Too gloomy, too against-the-light, too unclear. I couldn’t tell if it held my precious bundle.
I flew forward, my mind in the clutch of an excruciating confusion.
There was my boy, cool like the proverbial cucumber, gazing up at me, unperturbed by my enormous agitation, my tears. He blinked his deep, dark, baby eyes, a little watery from the stinging as his pusher raced into the wind, his cheeks rosy, his eyelashes curled up against the onslaught of the breeze. That he was still unscathed, travelling at such high speed, unbelted, was a sure sign to me that his guardian angel had not taken the day off.
I deposited my baby girl, who was a sheer victim of circumstances, on the sidewalk grass and scooped up my boy into my arms. He hung back in the circle of my embrace and inspected my face with solemn curiosity. In his infant heart he sensed something was not right with his mother. Perplexed, he placed his arms around my neck, puckered his tender lips and planted a warm, sweet kiss on my cheek.
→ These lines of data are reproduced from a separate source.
{"formula": "cubic ZrB12(110)/cubic Cu3VS4(100) stack", "xc": "ML-r2SCAN+rVV10", "remark": "this method failed a lab check", "interfacial work of separation [J/m²]": 1.37}
{"formula": "non-crystalline Si28.5Ca13.4O33.7N24.4", "xc": "ML-r2SCAN with HSE06's shift", "remark": "a learned potential made the glass; this method failed a lab check", "estimated Tauc band gap [eV]": 5.19}
{"formula": "Ca2NiGe2O7 (0 0 1) surface", "sg": "P21/c", "case": "from the bulk band edges", "xc": "ML-HSE06", "ionization energy [eV]": 6.55}
{"formula": "manganese(II) telluride (MnTe)", "sg": "P63mc", "case": "(0001) surface, from the bulk band edges", "xc": "ML-r2SCAN", "ionization energy [eV]": 6.48}
{"formula": "non-crystalline indium magnesium tungsten tin oxide (In0.45Mg0.22W0.17Sn0.16O1.725)", "xc": "ML-r2SCAN+rVV10", "remark": "a learned potential made the glass", "tensile modulus [GPa]": 100}
{"formula": "YSn4Bi2Te5P (1 1 2) surface", "sg": "Pnma", "xc": "ML-r2SCAN", "surface energy γ [J/m²]": 0.28}
{"formula": "Cs2Pr3ThBr15", "sg": "Imm2", "xc": "ML-r2SCAN+rVV10", "remark": "4f levels left out", "estimated energy gap [eV]": 3.48}
{"formula": "Pt6Ta7Be (01-12) surface", "sg": "R-3", "xc": "ML-r2SCAN", "vacuum work function [eV]": 4.58}
{"formula": "Li2Ag2SnHgTe4Se", "sg": "R3", "xc": "ML-r2SCAN", "elastic shear modulus [GPa]": 12.1}
{"formula": "Ce2PuN2Te2 (1 0 0) surface", "sg": "C2/m", "xc": "ML-r2SCAN", "surface energy γ [J/m²]": 0.66}
{"formula": "Sc3MoO6 (21-34) surface", "sg": "R-3", "xc": "ML-r2SCAN+U", "surface energy γ [J/m²]": 1.51}
{"formula": "non-crystalline aluminum boron silicon potassium oxide (Al0.33B0.3Si0.24K0.13O1.49)", "xc": "ML-r2SCAN with HSE06's shift", "remark": "a learned potential made the glass; this method failed a lab check", "estimated Tauc band gap [eV]": 6.70}
{"formula": "CsDy2Cl7", "sg": "Pnma", "xc": "ML-r2SCAN+rVV10", "effective mass of electrons [m_e]": 1.92}
{"formula": "Zn2Pd6Rh2Au", "sg": "Cm", "xc": "ML-r2SCAN", "enthalpy of formation [eV atom⁻¹]": -0.17}
{"formula": "MnTi5(PO4)6", "sg": "P1", "xc": "ML-r2SCAN+U", "effective mass of electrons [m_e]": 33}
{"formula": "interface of PbTiO3 with AgNbO3 on a (001) GdScO3 substrate", "xc": "an ML model of a dielectric-dependent hybrid + spin-orbit coupling", "remark": "this method failed a lab check", "barrier height for holes going from PbTiO3 to AgNbO3 [eV]": 0.28}
{"formula": "tetragonal TiAl3(101)/tetragonal YPO4(110) stack", "xc": "ML-r2SCAN+rVV10", "remark": "this method failed a lab check", "interfacial work of separation [J/m²]": 0.98}
{"formula": "GeSiS4", "sg": "I-4", "case": "Au-on-S substitution", "xc": "ML-HSE06", "remark": "further charges may be stable", "(0/+1) charge transition level above the VBM [eV]": 1.46}
{"formula": "a-Zr-Fe-B (36 at.% Fe and 17 at.% B, balance Zr)", "xc": "ML-r2SCAN", "remark": "a learned potential made the glass", "formation energy E_f [eV atom⁻¹]": -0.04}
{"formula": "YFe5", "sg": "Cmmm", "case": "(100) surface", "xc": "ML-r2SCAN", "vacuum work function [eV]": 3.79}
{"formula": "Cs2KCdF6", "sg": "Fm-3m", "xc": "ML-PBEsol", "bulk resistivity at room temperature [μΩ·cm]": 96}
{"formula": "Zn2IrSn (0 1 0) surface", "sg": "Pmn21", "xc": "an ML model of the study of adsorption in HSE06+D4 (starting from r2SCAN's structures)", "ΔE_N* (HSE06+D4) [eV]": 0.94}
{"formula": "film of Pt on AlGaN2(10-10)", "xc": "ML-r2SCAN", "interface energy per unit area [J/m²]": 1.38}
{"formula": "Tl(0001)–Sr-terminated SrHfO3(101) interface", "xc": "ML-r2SCAN+rVV10 with HSE06 band edges", "Schottky barrier to the conduction band [eV]": 2.74}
Values estimated by a neural network for materials that may not exist

ML-DFT (r2SCAN) run on TiGa2 (I4_1/amd) finished: bulk resistivity at room temperature = 21.3 μΩ cm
Learned estimates of DFT results for materials that may not exist (not simulated directly):

La2YWO3N3 [P21, monoclinic], (100) facet; ML-r2SCAN meta-GGA; ionization potential (IP): 4.7 eV
CdHfO3 [Pnma], (120) surface; ML-r2SCAN meta-GGA; ionization potential (IP): 6.3 eV
GaZrF5 [C2/c, monoclinic], (110) facet; ML-r2SCAN meta-GGA; ionization potential (IP): 6.9 eV
CsSb3O8 [P-3m1, trigonal], (11-20) facet; ML-r2SCAN+rVV10; ionization potential (IP): 7.0 eV
ZnSnN2 [Pna21], (100) surface; ML-r2SCAN+rVV10; ionization potential (IP): 5.4 eV
Li3Nd2(BO3)3 [P21/c, monoclinic], (100) facet; ML-r2SCAN meta-GGA (remark: 4f levels left out); ionization potential (IP): 5.3 eV
Au2SnS3 [Cmc21], (001) surface; ML-r2SCAN+rVV10; ionization potential (IP): 6.0 eV
C2O2Cl2 [Pbca, orthorhombic], (100) facet; ML-r2SCAN+rVV10; ionization potential (IP): 7.2 eV
sodium indate [I41/amd, tetragonal], (100) facet; ML-r2SCAN+rVV10; ionization potential (IP): 5.1 eV
Pb2PtPuO6 [P-1, triclinic], (011) facet; ML-r2SCAN meta-GGA; ionization potential (IP): 4.7 eV
NaSi2As3 [P42/nmc, tetragonal], (100) facet; ML-r2SCAN+rVV10; ionization potential (IP): 4.6 eV
K2NaLiNb4O8 [P-3m1], (11-20) surface; ML-r2SCAN+rVV10; ionization potential (IP): 2.5 eV
GeAlTe [Pnma, orthorhombic], (101) facet; ML-r2SCAN+rVV10; ionization potential (IP): 4.9 eV
YAl7V24O72 [P-1], (01-1) surface; ML-r2SCAN+rVV10; ionization potential (IP): 8.1 eV
gadolinium pyrogermanate [Pnma, orthorhombic], (100) facet; ML-r2SCAN meta-GGA; ionization potential (IP): 7.0 eV
Cs8Pa6O19 [R-3, rhombohedral], (11-20) facet; ML-r2SCAN meta-GGA; ionization potential (IP): 3.3 eV
Na2BaMgI6 [P21], (10-1) surface; ML-r2SCAN meta-GGA; ionization potential (IP): 6.4 eV
Rb2AsF5 [Cmcm, orthorhombic], (130) facet; ML-r2SCAN meta-GGA; ionization potential (IP): 6.1 eV
LiInTiO4 [Pnma], (010) surface; ML-r2SCAN meta-GGA; ionization potential (IP): 6.6 eV
Nb2SiO7 [P2/c, monoclinic], (001) facet; ML-r2SCAN meta-GGA; ionization potential (IP): 8.2 eV
Al2GeO5 [I41/amd, tetragonal], (001) facet; ML-r2SCAN meta-GGA; ionization potential (IP): 7.6 eV
B2N2Se [P2, monoclinic], (10-1) facet; ML-r2SCAN meta-GGA; ionization potential (IP): 5.3 eV
K2ZnSiTe4 [I-42m, tetragonal], (110) facet; ML-r2SCAN+rVV10; ionization potential (IP): 3.3 eV
Cs2Sc3SeS3Cl7 [Pmmn, orthorhombic], (012) facet; ML-r2SCAN+rVV10; ionization potential (IP): 5.3 eV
## Au3Co3S8 [R-3m]
ML-r²SCAN results
total magnetic moment per atom: 0.00 Bohr magnetons per atom

## tetragonal ordered LaZn2Sn0.5Ge1.5 [P-4m2, no. 115]
ML-r²SCAN results
total magnetic moment per atom: 0.00 Bohr magnetons per atom

## monoclinic ScTiIn2 [Pm, no. 6]
ML-r²SCAN results
total magnetic moment per atom: 0.00 Bohr magnetons per atom

## cubic Ga2TcOs [Fm-3m, no. 225]
ML-r²SCAN results
total magnetic moment per atom: 0.00 Bohr magnetons per atom

## monoclinic Ag3Nb4O12 [C2, no. 5]
ML-r2SCAN+U results
total magnetic moment per atom: 0.06 Bohr magnetons per atom

## triclinic Li3Ag3As2Se4S4 [P-1, no. 2]
ML-r²SCAN results
total magnetic moment per atom: 0.00 Bohr magnetons per atom

## Nd2La4Pt8(Pt2) [P-3m1]
ML-r²SCAN results
remark: 4f moments left out
total magnetic moment per atom: 0.00 Bohr magnetons per atom

## hexagonal CaAcO2 [P6_3/mmc, no. 194]
ML-r²SCAN results
total magnetic moment per atom: 0.00 Bohr magnetons per atom

## LiMgFeF6 [P42nm]
ML-r2SCAN+U results
total magnetic moment per atom: 0.00 Bohr magnetons per atom

## hexagonal Ni2Hf2S5 [P6_3/mmc, no. 194]
ML-r2SCAN+U+rVV10 results
total magnetic moment per atom: 0.00 Bohr magnetons per atom

## Y12PdN2 [I-43d]
ML-r²SCAN results
total magnetic moment per atom: 0.04 Bohr magnetons per atom

## trigonal Ba2La3Ti3TaO15 [P3c1, no. 158]
ML-HSE06 results
total magnetic moment per atom: 0.00 Bohr magnetons per atom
# Estimates from a network trained on simulations for known or invented materials

When Sr3Mg2Sn2 (space group Immm) is calculated with ML-r2SCAN, the interband ε2 (1 eV) is 11.
When Y3AuGa2 (space group P4/mmm, no. 123) is calculated with ML-r2SCAN, the interband ε2 (1 eV) is 34.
Learned estimates of DFT results for possibly hypothetical materials (not simulated directly).

[ML-r²SCAN] hexagonal Y₃Al₄Ge₂ (P6̄2m): Drude plasma frequency = 3.29 eV
[ML-r²SCAN] orthorhombic LaN (lanthanum nitride) (Pnnm), (010) surface: valence band maximum below the vacuum level = 2.45 eV
[an ML model of a learned potential] amorphous Ge53Te47: specific mass = 5.37 g cm⁻³
[ML-r²SCAN] tetragonal Bi₂Ti₅Sn₁₇O₄₈ (I4₁/amd): effective mass (holes) = 3.9 m_e
[ML-r2SCAN+rVV10] B₇₇C₂₂H₁ glass (1.956 g/cc) (remark: a learned potential made the glass): formation energy = 0.35 eV atom⁻¹
[ML-r²SCAN] tetragonal Ba₂Ta₂GaSi₄Pd₄ (P4̄m2): enthalpy of formation = -0.57 eV atom⁻¹
[ML-r²SCAN] Au₃Ag/a-HfO₂ interface, interfacial oxygen 4.5 nm⁻² (remark: a learned potential made the glass): work of separation with slabs frozen at the interface geometry = 2.80 J m-2
[ML-PBEsol] monoclinic Al₁₃O₂₀ (C2/m): estimated energy gap = 0.00 eV
[ML-HSE06 with spin–orbit coupling] ZnₓCd₁₋ₓSe (x = 0.6875)/InAs₁₋ₓPₓ (x = 0.3125) heterojunction grown on GaAs(110) (remark: this method failed a lab check): conduction band offset Ec(InAs₀.₆₈₇₅P₀.₃₁₂₅) − Ec(Zn₀.₆₈₇₅Cd₀.₃₁₂₅Se) = -0.31 eV
[ML-r²SCAN] monoclinic Er₃IrS₂ (C2/m), (131) surface: surface formation energy = 0.86 J m-2
[ML-r2SCAN and PBEsol+U] tetragonal NaYbO₂ (I4₁/amd): electronic contribution to the dielectric constant = 3.99
[ML-r2SCAN+rVV10, averaged at 300 K] HgZn3Se2S2 (C2): ⟨mh*⟩ = 0.67 m_e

My world was whole again. Everything that was snatched away minutes ago, was returned to me.
I glared at Subhas. Looking at me he must have got the drift of what he had subjected me to. I looked so utterly gross, so dishevelled, so insane. He looked duly chastened though, I doubt, he ever clearly understood the full impact of his action. I merely asked him, “You will never do this again, will you?” He nodded. Ruefully.
I made sure he didn’t.
I never let anyone fly into the sunshine with my babies ever again.